**EXERCISE DIRECTIONS:** Search the records for lines with the word "size" and copy each match.
--- DATASET RECORDS Enclosed Below ---
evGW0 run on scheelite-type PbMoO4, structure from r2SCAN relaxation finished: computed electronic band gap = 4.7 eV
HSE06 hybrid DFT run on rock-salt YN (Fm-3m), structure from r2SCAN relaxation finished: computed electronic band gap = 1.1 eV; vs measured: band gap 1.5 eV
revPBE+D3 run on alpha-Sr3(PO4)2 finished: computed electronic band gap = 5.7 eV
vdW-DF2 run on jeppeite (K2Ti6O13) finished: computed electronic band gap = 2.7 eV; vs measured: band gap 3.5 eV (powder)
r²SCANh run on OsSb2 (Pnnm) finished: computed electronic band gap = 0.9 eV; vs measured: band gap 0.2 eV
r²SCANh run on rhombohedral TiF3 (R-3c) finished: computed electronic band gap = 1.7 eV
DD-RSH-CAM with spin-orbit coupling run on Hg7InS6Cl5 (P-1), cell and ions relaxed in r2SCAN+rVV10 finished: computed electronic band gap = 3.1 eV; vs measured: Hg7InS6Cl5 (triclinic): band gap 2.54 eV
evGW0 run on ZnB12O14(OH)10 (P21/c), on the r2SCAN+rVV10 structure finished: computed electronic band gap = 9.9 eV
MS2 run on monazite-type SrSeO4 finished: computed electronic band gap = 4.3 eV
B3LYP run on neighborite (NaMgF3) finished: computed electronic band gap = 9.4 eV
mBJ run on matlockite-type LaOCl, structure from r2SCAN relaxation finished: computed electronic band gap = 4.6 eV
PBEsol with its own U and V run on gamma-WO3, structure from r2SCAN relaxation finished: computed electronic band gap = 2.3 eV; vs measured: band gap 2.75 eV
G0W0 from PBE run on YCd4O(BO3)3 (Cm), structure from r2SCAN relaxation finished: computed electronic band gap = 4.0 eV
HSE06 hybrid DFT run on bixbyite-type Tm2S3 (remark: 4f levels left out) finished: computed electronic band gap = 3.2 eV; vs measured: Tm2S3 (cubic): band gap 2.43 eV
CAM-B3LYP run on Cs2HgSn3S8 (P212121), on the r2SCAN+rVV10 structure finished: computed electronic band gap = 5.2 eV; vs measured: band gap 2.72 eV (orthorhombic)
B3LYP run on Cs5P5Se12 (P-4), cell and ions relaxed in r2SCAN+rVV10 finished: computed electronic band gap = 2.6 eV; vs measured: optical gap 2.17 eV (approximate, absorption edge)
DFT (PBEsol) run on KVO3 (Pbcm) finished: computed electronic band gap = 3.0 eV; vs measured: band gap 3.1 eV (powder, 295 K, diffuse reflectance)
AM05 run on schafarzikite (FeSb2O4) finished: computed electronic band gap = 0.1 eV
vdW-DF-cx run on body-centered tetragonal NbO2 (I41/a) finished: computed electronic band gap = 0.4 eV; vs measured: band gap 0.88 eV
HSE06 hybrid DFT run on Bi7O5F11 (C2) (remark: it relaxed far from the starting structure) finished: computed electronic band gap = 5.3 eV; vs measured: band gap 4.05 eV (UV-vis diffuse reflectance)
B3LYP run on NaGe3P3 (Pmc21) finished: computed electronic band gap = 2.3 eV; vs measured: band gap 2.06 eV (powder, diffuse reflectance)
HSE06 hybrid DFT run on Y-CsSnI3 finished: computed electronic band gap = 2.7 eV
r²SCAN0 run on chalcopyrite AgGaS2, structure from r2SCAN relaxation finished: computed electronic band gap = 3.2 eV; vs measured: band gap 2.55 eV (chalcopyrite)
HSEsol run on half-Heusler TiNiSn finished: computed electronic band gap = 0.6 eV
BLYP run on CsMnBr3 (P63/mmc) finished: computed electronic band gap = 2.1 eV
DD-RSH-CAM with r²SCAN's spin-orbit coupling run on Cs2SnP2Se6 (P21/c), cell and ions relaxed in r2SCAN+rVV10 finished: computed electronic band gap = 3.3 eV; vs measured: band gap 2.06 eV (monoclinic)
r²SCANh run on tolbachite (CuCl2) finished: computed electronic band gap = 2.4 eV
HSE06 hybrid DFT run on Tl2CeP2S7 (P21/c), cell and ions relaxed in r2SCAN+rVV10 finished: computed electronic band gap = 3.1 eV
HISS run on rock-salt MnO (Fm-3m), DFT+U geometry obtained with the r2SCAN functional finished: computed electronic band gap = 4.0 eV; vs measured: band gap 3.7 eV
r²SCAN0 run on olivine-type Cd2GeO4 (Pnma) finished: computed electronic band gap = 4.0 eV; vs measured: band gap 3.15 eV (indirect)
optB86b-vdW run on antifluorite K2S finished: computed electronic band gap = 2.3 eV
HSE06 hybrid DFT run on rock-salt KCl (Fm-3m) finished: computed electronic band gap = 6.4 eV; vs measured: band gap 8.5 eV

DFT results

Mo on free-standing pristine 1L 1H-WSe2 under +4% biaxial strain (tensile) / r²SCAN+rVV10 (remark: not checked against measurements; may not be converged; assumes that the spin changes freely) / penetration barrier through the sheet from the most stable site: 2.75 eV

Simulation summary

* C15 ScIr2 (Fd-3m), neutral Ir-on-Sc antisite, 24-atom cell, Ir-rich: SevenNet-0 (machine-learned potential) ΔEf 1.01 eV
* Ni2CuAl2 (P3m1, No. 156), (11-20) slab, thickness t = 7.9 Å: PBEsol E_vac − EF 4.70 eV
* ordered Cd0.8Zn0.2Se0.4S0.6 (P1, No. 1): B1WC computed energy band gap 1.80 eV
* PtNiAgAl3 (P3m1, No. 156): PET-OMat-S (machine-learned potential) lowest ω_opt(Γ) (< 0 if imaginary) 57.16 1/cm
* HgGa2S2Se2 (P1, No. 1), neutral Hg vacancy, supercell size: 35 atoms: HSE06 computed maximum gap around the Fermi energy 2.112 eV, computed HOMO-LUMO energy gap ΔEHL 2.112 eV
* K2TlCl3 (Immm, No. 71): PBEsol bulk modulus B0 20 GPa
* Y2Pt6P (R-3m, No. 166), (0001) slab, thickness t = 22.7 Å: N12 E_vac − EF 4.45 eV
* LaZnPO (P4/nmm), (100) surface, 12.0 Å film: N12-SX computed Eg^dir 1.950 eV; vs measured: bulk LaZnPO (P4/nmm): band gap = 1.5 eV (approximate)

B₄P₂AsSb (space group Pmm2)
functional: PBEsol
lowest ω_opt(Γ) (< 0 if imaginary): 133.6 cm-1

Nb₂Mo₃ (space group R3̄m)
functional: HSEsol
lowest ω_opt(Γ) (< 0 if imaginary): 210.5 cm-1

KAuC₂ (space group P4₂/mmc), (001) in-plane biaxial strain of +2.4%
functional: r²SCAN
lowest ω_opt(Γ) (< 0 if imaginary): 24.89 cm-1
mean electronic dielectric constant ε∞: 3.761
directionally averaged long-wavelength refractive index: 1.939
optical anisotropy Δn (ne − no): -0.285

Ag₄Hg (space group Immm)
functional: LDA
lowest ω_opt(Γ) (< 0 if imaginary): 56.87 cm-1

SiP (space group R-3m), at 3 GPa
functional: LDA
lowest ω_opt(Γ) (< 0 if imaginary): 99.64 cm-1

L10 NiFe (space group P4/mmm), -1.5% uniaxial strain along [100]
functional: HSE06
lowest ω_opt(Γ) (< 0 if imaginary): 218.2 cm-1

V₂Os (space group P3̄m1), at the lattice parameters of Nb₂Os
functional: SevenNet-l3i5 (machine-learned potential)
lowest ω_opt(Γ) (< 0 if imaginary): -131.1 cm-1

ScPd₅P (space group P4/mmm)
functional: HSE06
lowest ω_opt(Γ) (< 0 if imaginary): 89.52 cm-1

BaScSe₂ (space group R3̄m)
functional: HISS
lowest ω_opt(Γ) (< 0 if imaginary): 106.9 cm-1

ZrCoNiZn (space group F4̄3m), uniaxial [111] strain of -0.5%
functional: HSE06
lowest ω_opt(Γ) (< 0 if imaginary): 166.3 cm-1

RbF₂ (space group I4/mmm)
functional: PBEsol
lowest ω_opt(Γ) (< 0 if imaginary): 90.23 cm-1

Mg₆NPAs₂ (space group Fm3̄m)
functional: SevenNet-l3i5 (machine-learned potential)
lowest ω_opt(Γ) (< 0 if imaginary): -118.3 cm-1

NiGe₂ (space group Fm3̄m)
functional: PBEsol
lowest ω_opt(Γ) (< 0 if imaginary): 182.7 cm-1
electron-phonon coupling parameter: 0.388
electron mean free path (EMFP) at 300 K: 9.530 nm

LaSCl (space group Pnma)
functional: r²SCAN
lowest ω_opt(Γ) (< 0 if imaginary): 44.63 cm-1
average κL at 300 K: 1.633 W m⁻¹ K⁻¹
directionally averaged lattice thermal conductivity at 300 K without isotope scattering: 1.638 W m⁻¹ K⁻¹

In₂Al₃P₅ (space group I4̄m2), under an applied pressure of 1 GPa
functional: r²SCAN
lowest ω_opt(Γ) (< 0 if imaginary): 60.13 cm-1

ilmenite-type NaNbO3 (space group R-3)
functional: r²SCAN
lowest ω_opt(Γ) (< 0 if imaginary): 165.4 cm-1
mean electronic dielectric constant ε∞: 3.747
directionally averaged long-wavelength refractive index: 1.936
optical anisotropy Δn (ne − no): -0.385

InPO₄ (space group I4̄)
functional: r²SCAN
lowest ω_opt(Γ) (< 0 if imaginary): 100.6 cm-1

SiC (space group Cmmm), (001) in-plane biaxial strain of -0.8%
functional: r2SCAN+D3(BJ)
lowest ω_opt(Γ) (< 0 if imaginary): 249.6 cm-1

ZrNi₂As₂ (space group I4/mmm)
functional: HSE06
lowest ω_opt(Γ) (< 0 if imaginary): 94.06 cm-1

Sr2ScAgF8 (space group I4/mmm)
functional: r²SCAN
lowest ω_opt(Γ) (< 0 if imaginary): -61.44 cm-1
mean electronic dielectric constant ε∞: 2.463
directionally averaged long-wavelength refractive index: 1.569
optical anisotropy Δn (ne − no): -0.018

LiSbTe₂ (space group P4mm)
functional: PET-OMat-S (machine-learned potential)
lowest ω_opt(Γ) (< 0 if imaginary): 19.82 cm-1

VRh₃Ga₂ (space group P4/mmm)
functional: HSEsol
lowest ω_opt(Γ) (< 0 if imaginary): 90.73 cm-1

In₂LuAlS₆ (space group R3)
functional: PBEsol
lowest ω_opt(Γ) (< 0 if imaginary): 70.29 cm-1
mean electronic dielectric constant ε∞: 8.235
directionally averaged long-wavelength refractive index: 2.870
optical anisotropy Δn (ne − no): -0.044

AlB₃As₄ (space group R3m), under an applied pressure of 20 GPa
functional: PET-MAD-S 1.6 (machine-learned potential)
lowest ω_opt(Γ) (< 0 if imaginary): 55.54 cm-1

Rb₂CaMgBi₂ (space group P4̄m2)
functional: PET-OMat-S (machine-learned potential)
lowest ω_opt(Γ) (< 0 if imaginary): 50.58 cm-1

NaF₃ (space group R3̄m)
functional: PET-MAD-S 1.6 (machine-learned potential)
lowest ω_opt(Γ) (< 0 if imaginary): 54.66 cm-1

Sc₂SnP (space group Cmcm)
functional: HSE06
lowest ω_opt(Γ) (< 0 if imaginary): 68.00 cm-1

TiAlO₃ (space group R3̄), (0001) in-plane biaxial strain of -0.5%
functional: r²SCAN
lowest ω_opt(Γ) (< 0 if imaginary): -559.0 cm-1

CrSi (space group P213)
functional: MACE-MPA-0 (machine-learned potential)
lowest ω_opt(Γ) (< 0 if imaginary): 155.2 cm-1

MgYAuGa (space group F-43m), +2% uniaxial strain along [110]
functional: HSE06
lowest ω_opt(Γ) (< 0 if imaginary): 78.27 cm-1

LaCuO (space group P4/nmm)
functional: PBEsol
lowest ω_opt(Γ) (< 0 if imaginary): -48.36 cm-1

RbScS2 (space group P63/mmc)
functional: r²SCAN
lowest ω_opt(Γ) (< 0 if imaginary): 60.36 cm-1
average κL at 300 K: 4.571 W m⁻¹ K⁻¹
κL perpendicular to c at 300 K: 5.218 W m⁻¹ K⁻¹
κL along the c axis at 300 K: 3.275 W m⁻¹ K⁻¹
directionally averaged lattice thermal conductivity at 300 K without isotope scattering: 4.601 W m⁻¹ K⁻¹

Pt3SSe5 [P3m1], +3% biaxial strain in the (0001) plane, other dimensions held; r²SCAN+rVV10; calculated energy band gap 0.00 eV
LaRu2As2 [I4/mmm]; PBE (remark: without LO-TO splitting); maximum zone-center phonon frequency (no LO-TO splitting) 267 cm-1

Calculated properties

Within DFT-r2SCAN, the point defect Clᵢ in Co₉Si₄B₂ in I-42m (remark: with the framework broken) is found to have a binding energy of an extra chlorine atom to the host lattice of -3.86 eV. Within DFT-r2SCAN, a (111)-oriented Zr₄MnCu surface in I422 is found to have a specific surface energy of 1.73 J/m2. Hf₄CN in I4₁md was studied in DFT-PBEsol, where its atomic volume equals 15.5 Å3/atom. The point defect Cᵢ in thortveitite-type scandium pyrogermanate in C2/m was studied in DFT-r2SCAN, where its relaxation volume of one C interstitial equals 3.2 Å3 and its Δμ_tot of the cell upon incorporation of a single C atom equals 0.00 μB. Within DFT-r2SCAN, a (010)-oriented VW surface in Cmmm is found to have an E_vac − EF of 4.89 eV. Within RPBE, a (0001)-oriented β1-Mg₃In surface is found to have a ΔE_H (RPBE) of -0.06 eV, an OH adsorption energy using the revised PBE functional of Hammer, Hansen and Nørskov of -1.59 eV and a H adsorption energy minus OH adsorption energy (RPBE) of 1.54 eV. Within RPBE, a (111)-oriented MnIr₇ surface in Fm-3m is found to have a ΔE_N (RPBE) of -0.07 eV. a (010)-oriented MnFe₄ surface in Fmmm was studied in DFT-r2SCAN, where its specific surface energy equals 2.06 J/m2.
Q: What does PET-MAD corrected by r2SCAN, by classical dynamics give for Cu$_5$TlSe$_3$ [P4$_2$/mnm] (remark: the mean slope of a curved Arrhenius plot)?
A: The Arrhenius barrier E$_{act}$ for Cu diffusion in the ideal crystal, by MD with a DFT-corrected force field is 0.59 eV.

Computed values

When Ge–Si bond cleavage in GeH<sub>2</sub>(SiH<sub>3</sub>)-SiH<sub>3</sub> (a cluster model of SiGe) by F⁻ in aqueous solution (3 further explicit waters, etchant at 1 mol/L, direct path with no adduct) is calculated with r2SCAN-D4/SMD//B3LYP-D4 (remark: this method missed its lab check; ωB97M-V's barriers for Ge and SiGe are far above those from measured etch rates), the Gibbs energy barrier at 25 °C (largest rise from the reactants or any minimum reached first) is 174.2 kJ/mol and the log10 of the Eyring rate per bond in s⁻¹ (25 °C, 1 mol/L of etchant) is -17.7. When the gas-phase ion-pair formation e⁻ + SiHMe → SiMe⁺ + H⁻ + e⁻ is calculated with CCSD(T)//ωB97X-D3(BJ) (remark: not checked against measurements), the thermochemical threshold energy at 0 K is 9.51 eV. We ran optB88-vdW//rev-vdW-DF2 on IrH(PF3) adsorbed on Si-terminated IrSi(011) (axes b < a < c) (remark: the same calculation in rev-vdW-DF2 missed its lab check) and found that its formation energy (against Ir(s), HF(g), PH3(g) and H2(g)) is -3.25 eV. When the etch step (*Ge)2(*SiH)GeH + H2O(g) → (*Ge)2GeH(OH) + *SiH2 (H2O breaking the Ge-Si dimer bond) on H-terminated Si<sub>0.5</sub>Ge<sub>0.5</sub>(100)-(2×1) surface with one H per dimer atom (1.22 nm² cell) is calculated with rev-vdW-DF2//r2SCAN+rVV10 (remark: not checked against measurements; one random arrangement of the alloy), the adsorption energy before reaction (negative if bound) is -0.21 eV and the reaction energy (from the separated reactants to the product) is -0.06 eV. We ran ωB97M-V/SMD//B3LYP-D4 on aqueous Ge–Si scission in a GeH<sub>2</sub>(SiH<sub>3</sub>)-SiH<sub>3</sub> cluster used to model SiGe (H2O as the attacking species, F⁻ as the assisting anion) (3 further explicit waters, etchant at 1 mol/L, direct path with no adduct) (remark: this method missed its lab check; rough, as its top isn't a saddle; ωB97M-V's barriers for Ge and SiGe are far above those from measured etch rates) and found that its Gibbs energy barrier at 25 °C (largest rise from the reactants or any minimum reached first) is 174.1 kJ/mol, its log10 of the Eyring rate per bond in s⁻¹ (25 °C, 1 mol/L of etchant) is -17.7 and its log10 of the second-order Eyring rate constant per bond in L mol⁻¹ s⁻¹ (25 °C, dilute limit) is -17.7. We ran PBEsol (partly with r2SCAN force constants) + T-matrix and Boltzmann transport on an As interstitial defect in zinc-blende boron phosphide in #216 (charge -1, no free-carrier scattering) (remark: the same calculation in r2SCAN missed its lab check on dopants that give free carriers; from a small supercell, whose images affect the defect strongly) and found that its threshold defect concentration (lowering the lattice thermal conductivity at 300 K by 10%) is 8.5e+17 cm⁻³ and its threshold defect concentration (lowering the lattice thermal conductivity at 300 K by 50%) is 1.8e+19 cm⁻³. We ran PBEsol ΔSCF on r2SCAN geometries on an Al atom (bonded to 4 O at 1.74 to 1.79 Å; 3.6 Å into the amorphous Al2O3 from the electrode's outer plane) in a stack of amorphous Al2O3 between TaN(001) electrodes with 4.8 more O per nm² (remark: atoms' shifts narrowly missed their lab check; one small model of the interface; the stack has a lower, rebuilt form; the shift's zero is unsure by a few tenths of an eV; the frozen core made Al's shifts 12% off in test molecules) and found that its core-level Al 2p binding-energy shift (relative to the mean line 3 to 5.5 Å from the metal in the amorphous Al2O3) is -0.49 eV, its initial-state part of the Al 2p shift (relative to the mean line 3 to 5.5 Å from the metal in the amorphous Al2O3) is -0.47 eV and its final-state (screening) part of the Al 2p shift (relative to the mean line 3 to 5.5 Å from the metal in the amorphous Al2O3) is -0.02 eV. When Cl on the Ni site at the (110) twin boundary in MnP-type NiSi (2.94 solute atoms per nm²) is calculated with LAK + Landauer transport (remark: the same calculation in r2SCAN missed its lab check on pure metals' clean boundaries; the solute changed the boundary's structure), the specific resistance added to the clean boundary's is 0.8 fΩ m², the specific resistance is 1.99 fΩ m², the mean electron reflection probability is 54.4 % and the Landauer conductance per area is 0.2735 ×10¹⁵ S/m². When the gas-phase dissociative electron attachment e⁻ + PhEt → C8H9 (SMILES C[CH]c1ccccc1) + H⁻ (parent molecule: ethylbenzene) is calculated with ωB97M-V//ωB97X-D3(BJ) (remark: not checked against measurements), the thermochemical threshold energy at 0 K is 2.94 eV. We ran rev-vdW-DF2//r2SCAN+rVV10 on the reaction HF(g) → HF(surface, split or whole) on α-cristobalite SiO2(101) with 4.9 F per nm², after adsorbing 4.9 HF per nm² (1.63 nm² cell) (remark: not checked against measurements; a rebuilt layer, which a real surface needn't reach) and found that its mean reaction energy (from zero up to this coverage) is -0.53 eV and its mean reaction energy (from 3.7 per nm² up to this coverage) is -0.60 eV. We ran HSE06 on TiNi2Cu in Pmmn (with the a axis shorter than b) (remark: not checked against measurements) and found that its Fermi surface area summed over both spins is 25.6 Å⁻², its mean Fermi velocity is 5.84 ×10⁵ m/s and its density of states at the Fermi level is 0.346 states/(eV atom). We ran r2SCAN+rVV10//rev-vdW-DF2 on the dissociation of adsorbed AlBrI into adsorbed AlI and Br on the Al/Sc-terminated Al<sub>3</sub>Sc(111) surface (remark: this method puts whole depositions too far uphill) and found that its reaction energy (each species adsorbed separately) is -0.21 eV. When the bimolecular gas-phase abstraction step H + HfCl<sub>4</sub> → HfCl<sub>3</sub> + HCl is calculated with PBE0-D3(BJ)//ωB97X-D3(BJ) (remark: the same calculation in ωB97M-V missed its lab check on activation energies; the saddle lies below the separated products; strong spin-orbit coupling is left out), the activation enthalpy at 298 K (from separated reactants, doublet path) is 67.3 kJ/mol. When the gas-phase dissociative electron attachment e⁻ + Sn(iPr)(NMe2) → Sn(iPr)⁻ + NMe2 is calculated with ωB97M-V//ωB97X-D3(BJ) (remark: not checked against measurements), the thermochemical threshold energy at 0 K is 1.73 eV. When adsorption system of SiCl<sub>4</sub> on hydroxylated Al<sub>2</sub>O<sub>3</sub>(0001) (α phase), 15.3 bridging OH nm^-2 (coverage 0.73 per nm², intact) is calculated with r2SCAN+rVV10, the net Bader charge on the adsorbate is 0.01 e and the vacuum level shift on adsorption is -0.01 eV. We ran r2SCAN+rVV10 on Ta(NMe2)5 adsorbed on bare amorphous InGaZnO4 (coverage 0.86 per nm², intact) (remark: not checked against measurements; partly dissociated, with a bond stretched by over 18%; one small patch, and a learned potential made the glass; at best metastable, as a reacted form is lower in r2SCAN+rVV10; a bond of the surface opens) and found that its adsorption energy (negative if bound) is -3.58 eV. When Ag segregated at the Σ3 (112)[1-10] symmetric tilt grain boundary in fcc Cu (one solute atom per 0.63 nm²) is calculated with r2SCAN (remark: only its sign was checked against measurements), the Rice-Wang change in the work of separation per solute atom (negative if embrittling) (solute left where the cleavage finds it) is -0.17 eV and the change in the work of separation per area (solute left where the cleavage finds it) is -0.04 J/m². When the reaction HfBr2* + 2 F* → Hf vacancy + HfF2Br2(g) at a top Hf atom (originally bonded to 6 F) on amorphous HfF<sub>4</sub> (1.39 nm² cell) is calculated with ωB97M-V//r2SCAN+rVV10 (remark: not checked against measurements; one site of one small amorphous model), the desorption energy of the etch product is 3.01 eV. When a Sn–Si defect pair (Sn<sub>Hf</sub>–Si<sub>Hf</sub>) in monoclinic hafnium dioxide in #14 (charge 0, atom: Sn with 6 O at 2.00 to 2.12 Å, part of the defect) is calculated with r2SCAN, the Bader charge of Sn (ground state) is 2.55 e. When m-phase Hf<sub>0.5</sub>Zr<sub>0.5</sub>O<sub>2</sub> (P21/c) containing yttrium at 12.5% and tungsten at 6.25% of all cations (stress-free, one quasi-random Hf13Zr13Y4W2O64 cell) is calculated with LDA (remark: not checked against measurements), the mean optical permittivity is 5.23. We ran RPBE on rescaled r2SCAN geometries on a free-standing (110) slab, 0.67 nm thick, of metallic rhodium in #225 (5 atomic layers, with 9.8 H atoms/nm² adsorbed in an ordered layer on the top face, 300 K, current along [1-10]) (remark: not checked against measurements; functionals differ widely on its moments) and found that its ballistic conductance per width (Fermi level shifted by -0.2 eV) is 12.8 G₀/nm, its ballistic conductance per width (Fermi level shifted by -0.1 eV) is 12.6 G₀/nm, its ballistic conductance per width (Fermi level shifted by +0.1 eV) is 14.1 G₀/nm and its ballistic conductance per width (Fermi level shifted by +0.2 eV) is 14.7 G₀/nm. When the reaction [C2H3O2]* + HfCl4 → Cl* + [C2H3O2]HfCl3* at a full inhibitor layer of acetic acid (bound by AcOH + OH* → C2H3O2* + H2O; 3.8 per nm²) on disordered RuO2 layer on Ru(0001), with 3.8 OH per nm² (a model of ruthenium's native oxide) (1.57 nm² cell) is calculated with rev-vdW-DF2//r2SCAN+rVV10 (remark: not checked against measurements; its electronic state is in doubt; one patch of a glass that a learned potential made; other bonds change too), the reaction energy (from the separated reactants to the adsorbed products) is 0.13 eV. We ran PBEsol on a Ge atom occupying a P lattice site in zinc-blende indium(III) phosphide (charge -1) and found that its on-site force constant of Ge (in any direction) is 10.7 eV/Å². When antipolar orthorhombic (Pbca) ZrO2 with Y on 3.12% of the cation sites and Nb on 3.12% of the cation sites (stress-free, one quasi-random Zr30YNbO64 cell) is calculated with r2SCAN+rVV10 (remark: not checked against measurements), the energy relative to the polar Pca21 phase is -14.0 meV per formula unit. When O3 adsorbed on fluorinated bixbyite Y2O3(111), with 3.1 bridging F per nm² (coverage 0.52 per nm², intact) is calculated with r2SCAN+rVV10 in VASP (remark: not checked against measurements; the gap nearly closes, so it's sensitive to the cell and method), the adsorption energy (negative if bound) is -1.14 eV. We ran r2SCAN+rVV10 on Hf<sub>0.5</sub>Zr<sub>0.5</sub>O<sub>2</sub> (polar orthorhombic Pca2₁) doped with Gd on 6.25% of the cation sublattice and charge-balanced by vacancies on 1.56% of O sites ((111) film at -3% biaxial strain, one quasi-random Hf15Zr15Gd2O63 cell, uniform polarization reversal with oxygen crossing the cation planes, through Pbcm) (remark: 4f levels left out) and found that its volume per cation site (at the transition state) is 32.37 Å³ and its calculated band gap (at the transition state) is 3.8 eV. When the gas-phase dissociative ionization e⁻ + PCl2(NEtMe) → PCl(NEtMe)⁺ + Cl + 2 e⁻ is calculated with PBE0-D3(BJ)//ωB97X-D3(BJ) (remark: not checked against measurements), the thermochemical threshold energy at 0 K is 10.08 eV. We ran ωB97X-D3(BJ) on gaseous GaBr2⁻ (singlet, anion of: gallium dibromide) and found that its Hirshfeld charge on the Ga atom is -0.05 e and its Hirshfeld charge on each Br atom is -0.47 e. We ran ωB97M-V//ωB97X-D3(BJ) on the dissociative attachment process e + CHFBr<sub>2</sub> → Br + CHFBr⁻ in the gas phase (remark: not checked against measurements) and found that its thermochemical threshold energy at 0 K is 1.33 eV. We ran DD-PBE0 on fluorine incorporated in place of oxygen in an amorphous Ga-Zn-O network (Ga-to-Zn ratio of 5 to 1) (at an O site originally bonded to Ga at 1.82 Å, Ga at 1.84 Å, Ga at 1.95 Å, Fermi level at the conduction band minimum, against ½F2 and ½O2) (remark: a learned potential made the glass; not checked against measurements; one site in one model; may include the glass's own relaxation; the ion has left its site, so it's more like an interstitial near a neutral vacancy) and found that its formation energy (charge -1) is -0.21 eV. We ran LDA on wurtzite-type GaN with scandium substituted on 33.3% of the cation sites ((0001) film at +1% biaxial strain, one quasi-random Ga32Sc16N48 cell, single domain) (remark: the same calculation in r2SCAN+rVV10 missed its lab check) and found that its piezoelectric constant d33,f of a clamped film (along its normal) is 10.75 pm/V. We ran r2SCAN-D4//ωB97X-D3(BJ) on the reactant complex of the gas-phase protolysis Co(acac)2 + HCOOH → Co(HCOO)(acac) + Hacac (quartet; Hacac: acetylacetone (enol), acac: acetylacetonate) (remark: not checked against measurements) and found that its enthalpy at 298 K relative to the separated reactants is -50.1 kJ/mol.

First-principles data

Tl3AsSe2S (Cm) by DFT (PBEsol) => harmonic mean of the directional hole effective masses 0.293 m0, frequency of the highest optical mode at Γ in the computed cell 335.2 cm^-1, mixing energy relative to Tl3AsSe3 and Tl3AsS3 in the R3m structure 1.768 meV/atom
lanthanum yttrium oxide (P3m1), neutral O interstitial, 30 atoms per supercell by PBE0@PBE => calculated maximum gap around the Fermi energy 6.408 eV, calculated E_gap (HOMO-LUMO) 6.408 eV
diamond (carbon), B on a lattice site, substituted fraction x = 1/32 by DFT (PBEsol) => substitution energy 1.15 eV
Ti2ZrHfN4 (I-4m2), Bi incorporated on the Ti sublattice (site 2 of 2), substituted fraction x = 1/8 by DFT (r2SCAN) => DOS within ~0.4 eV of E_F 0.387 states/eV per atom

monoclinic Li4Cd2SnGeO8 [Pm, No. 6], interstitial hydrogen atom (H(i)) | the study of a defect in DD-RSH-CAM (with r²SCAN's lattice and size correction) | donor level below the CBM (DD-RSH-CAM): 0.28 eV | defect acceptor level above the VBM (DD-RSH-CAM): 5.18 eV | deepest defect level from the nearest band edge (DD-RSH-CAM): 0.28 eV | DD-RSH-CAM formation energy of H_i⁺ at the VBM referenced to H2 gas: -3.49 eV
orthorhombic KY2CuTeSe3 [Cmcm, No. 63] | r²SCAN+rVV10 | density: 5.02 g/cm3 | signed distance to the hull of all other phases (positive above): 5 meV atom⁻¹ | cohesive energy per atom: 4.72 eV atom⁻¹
--- End of Enclosed DATASET RECORDS ---
**ANSWER SPACE:**
* HgGa2S2Se2 (P1, No. 1), neutral Hg vacancy, supercell size: 35 atoms: HSE06 computed maximum gap around the Fermi energy 2.112 eV, computed HOMO-LUMO energy gap ΔEHL 2.112 eV
monoclinic Li4Cd2SnGeO8 [Pm, No. 6], interstitial hydrogen atom (H(i)) | the study of a defect in DD-RSH-CAM (with r²SCAN's lattice and size correction) | donor level below the CBM (DD-RSH-CAM): 0.28 eV | defect acceptor level above the VBM (DD-RSH-CAM): 5.18 eV | deepest defect level from the nearest band edge (DD-RSH-CAM): 0.28 eV | DD-RSH-CAM formation energy of H_i⁺ at the VBM referenced to H2 gas: -3.49 eV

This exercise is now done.